> Exercise
Both the line with "shifted to the" and the line with "of the relative" in the records below must appear in the output, along with every line between them, exactly and with nothing added.

> Provided records
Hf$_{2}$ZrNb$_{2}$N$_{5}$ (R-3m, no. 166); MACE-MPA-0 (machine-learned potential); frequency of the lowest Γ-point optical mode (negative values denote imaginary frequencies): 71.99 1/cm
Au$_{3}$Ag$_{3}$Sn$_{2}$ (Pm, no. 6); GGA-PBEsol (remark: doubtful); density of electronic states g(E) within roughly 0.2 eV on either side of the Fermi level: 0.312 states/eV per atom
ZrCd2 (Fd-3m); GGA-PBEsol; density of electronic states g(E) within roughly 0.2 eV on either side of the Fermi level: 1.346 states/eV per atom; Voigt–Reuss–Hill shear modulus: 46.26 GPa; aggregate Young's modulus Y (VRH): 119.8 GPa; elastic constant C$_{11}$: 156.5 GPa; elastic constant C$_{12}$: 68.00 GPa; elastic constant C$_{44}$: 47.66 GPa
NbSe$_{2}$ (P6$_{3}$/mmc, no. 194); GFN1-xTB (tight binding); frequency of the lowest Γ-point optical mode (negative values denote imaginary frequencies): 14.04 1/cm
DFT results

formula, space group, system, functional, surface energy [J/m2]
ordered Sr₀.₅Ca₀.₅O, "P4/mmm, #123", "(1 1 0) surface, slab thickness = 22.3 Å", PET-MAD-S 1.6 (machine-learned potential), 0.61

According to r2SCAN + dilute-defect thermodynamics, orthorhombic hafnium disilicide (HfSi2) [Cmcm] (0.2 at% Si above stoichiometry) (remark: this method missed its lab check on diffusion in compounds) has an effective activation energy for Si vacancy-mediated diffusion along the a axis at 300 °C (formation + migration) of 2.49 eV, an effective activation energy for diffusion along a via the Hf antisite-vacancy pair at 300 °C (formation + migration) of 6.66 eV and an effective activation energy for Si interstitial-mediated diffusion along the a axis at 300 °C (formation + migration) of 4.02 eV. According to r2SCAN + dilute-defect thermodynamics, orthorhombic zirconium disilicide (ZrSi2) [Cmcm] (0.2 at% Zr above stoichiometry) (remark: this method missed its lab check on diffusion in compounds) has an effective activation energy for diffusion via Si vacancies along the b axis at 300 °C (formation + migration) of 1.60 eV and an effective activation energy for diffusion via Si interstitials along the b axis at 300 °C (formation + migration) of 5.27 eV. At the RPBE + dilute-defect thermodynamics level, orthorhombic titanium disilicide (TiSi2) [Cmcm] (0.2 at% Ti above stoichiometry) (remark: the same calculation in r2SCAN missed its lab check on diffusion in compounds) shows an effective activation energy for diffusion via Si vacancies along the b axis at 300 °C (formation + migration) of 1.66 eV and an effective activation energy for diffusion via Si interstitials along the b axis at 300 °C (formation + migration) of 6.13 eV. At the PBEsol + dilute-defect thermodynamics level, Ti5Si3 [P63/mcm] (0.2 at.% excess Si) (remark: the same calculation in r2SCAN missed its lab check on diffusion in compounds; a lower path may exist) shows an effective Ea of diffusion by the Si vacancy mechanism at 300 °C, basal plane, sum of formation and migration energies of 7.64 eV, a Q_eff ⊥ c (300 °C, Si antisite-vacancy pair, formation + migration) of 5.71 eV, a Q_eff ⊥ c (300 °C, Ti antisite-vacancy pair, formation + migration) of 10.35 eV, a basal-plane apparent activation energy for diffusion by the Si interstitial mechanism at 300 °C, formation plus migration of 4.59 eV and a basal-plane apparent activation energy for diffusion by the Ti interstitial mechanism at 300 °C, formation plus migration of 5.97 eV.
...
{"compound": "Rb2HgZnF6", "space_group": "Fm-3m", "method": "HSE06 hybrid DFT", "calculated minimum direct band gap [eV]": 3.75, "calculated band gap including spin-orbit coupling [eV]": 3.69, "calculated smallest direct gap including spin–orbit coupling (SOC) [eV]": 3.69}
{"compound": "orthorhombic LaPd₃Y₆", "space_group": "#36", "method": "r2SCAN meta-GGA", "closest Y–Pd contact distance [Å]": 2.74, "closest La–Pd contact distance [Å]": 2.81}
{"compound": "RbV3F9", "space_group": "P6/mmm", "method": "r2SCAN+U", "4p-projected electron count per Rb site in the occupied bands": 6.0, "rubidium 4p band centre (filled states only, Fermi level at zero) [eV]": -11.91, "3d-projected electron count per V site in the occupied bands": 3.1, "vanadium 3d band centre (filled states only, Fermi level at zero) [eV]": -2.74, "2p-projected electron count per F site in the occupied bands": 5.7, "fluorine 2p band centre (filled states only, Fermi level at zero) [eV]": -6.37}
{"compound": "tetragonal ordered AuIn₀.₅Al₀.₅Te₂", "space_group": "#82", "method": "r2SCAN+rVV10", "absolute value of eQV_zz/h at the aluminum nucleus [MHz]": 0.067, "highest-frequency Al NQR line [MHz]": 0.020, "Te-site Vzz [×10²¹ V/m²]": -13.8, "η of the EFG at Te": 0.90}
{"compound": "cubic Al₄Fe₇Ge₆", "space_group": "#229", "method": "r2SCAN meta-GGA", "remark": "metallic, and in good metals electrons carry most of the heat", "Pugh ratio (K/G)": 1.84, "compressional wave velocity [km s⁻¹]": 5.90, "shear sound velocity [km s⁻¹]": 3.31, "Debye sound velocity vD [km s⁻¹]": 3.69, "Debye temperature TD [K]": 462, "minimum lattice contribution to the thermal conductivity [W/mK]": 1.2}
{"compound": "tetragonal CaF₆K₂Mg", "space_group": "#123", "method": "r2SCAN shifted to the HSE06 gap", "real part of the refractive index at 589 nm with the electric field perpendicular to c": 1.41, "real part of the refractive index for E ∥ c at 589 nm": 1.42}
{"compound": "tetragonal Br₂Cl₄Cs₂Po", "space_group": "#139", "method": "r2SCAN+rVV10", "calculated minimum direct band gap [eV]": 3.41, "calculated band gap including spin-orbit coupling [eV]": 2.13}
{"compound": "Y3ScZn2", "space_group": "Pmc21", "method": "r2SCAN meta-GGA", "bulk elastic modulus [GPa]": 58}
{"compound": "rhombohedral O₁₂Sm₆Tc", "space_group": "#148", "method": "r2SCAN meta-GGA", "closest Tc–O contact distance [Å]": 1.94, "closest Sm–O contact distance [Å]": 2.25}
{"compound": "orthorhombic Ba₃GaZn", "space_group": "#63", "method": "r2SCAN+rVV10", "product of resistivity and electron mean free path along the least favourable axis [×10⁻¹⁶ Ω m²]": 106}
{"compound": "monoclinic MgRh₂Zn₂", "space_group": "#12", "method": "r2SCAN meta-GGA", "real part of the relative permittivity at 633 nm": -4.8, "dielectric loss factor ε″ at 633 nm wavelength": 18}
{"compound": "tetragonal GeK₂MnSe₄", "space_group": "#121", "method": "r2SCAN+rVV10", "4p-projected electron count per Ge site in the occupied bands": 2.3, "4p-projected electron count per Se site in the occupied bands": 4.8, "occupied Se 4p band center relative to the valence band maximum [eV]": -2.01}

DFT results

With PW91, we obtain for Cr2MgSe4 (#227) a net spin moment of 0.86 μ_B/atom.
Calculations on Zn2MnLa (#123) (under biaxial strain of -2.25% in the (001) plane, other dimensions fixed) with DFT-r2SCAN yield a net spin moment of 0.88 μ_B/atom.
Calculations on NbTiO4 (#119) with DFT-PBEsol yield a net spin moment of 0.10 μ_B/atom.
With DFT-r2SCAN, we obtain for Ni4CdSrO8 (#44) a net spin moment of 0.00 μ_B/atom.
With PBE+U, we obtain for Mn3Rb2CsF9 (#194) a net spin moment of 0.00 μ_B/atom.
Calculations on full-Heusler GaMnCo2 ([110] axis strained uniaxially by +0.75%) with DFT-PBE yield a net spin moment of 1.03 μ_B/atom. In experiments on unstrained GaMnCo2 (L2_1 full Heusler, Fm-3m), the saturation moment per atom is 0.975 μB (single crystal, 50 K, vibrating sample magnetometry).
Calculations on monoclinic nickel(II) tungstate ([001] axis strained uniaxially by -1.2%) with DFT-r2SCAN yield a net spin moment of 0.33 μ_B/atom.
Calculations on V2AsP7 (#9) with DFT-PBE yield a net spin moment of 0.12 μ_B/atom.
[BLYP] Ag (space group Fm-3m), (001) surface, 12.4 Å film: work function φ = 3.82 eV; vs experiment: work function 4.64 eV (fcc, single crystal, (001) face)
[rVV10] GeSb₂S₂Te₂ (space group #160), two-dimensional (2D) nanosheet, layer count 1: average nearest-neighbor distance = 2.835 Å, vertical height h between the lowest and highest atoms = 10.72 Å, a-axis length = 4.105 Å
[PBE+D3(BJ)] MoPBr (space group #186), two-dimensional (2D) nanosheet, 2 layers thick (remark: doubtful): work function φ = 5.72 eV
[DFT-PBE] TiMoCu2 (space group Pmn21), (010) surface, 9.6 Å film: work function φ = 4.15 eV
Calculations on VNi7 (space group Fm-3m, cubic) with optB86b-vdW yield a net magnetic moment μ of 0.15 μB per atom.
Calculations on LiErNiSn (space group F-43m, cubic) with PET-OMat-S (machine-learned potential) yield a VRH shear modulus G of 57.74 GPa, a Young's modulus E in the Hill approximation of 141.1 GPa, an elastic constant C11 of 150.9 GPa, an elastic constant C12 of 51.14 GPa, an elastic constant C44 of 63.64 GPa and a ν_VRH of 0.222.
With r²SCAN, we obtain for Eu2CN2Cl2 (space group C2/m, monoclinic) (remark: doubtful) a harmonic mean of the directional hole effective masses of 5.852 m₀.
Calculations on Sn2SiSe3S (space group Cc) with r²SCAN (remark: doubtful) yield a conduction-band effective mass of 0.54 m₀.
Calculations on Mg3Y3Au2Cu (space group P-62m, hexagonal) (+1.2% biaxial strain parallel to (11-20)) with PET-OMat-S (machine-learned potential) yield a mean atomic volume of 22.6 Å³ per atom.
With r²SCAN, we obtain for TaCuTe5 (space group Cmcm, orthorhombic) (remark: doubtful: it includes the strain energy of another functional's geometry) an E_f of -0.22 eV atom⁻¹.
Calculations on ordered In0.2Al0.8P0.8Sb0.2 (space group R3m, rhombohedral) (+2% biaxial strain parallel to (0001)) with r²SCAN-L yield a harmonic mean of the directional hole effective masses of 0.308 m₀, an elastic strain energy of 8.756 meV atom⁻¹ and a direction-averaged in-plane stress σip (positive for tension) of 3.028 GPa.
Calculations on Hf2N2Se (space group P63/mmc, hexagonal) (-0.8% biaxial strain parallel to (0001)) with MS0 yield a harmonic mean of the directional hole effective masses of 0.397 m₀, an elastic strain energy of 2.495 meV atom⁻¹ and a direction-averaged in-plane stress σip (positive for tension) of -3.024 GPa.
* * *
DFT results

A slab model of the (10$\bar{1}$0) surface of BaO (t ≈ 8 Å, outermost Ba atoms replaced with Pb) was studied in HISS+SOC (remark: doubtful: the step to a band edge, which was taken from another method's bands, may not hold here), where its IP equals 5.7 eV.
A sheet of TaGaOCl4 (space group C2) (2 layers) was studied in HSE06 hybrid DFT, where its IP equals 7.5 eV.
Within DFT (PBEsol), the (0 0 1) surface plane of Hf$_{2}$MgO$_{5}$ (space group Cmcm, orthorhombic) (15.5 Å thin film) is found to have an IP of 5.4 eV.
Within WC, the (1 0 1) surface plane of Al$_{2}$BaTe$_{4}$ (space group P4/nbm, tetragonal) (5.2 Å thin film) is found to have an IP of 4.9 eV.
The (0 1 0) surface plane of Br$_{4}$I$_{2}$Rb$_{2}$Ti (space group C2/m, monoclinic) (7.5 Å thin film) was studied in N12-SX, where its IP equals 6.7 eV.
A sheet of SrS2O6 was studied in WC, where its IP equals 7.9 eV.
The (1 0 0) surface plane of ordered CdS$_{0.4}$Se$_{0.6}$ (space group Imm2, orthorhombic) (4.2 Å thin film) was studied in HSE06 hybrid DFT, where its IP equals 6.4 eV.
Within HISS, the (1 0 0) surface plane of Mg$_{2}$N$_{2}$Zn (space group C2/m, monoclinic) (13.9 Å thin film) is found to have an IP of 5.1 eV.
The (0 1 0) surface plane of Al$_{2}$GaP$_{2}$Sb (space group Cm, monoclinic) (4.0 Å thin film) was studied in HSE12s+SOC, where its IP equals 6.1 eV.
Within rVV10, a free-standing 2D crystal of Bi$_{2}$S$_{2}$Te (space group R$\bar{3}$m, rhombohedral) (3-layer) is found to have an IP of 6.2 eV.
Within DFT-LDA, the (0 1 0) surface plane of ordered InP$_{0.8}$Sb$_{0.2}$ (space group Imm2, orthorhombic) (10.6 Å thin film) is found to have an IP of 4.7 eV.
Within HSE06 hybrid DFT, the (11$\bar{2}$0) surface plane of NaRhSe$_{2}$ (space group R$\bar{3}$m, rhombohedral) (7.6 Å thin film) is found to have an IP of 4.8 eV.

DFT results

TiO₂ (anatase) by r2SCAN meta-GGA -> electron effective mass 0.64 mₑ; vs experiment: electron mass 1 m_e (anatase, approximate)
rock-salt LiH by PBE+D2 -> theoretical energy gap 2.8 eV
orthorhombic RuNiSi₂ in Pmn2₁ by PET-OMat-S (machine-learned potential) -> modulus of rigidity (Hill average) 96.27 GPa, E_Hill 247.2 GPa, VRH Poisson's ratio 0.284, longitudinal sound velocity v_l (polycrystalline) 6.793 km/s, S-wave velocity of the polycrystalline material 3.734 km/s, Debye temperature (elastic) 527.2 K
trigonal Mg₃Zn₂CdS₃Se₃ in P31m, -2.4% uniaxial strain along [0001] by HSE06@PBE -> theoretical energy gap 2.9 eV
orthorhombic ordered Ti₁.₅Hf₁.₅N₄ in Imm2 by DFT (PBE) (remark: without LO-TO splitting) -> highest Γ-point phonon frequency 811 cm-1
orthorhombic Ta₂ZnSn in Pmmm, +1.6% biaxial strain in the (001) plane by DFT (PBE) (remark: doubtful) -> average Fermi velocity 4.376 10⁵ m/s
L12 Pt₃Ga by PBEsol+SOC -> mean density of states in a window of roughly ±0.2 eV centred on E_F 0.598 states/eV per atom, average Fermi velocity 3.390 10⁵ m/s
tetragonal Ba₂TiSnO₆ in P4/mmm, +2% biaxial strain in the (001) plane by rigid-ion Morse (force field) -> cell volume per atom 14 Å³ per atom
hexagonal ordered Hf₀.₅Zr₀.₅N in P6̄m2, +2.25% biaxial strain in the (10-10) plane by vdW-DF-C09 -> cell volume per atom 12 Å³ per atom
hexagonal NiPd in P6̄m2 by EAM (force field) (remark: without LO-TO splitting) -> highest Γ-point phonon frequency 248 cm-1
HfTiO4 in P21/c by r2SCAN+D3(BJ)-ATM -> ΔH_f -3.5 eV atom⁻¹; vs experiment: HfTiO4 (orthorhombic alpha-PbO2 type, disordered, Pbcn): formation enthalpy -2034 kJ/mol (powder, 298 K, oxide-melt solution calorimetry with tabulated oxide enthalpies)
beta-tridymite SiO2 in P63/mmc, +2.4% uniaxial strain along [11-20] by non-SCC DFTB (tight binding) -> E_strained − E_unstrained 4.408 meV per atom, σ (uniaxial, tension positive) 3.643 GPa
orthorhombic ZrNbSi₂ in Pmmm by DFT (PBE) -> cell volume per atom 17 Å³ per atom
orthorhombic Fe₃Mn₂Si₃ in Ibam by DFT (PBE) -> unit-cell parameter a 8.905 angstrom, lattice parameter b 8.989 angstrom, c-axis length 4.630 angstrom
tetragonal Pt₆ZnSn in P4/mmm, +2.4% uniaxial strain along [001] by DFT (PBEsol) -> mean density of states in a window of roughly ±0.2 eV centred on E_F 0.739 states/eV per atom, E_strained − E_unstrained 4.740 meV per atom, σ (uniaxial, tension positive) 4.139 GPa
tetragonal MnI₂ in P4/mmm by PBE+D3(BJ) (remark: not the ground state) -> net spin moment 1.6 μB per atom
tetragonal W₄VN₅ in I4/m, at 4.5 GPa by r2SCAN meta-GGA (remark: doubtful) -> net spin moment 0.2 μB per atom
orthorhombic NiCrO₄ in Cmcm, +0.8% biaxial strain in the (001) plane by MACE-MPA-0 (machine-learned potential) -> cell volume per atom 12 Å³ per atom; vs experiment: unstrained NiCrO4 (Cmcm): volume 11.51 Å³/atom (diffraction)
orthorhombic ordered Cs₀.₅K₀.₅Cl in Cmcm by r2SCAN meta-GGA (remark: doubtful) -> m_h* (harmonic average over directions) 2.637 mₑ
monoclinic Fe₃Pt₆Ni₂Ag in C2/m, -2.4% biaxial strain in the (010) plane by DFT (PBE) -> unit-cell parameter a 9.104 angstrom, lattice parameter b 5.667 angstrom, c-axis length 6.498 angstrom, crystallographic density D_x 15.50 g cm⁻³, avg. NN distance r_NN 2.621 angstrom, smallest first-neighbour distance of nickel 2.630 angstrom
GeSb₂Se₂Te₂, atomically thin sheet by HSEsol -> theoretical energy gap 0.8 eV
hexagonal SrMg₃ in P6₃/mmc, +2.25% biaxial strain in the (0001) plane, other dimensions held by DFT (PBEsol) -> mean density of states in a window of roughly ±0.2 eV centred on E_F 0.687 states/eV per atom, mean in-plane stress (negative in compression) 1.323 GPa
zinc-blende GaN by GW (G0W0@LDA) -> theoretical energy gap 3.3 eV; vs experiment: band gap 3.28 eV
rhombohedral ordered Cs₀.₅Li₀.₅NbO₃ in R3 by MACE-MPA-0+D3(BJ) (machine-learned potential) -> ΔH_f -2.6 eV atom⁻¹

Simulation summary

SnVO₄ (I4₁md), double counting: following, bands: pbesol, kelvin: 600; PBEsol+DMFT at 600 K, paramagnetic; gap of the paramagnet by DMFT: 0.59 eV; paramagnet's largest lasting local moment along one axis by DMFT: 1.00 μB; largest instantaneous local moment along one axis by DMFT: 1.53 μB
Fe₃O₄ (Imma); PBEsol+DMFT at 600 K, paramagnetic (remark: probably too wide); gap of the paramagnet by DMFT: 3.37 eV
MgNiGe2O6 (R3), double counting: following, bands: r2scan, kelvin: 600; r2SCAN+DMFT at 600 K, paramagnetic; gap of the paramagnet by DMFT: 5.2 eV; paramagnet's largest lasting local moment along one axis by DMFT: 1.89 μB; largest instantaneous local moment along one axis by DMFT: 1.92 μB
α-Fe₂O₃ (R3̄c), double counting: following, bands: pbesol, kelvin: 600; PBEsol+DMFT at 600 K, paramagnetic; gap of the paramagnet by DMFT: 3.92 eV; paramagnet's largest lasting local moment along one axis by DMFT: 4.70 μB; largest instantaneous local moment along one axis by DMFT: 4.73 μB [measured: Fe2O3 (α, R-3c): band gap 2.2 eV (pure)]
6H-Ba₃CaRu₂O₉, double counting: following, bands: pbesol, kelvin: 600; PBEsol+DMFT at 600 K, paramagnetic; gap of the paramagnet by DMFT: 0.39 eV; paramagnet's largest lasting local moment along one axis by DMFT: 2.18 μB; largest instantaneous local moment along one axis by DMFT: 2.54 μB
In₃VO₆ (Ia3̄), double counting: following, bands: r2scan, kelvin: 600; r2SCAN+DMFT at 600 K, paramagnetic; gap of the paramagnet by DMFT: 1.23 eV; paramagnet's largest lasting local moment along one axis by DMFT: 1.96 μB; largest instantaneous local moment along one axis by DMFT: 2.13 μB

> Solution to the problem
{"compound": "tetragonal CaF₆K₂Mg", "space_group": "#123", "method": "r2SCAN shifted to the HSE06 gap", "real part of the refractive index at 589 nm with the electric field perpendicular to c": 1.41, "real part of the refractive index for E ∥ c at 589 nm": 1.42}
{"compound": "tetragonal Br₂Cl₄Cs₂Po", "space_group": "#139", "method": "r2SCAN+rVV10", "calculated minimum direct band gap [eV]": 3.41, "calculated band gap including spin-orbit coupling [eV]": 2.13}
{"compound": "Y3ScZn2", "space_group": "Pmc21", "method": "r2SCAN meta-GGA", "bulk elastic modulus [GPa]": 58}
{"compound": "rhombohedral O₁₂Sm₆Tc", "space_group": "#148", "method": "r2SCAN meta-GGA", "closest Tc–O contact distance [Å]": 1.94, "closest Sm–O contact distance [Å]": 2.25}
{"compound": "orthorhombic Ba₃GaZn", "space_group": "#63", "method": "r2SCAN+rVV10", "product of resistivity and electron mean free path along the least favourable axis [×10⁻¹⁶ Ω m²]": 106}
{"compound": "monoclinic MgRh₂Zn₂", "space_group": "#12", "method": "r2SCAN meta-GGA", "real part of the relative permittivity at 633 nm": -4.8, "dielectric loss factor ε″ at 633 nm wavelength": 18}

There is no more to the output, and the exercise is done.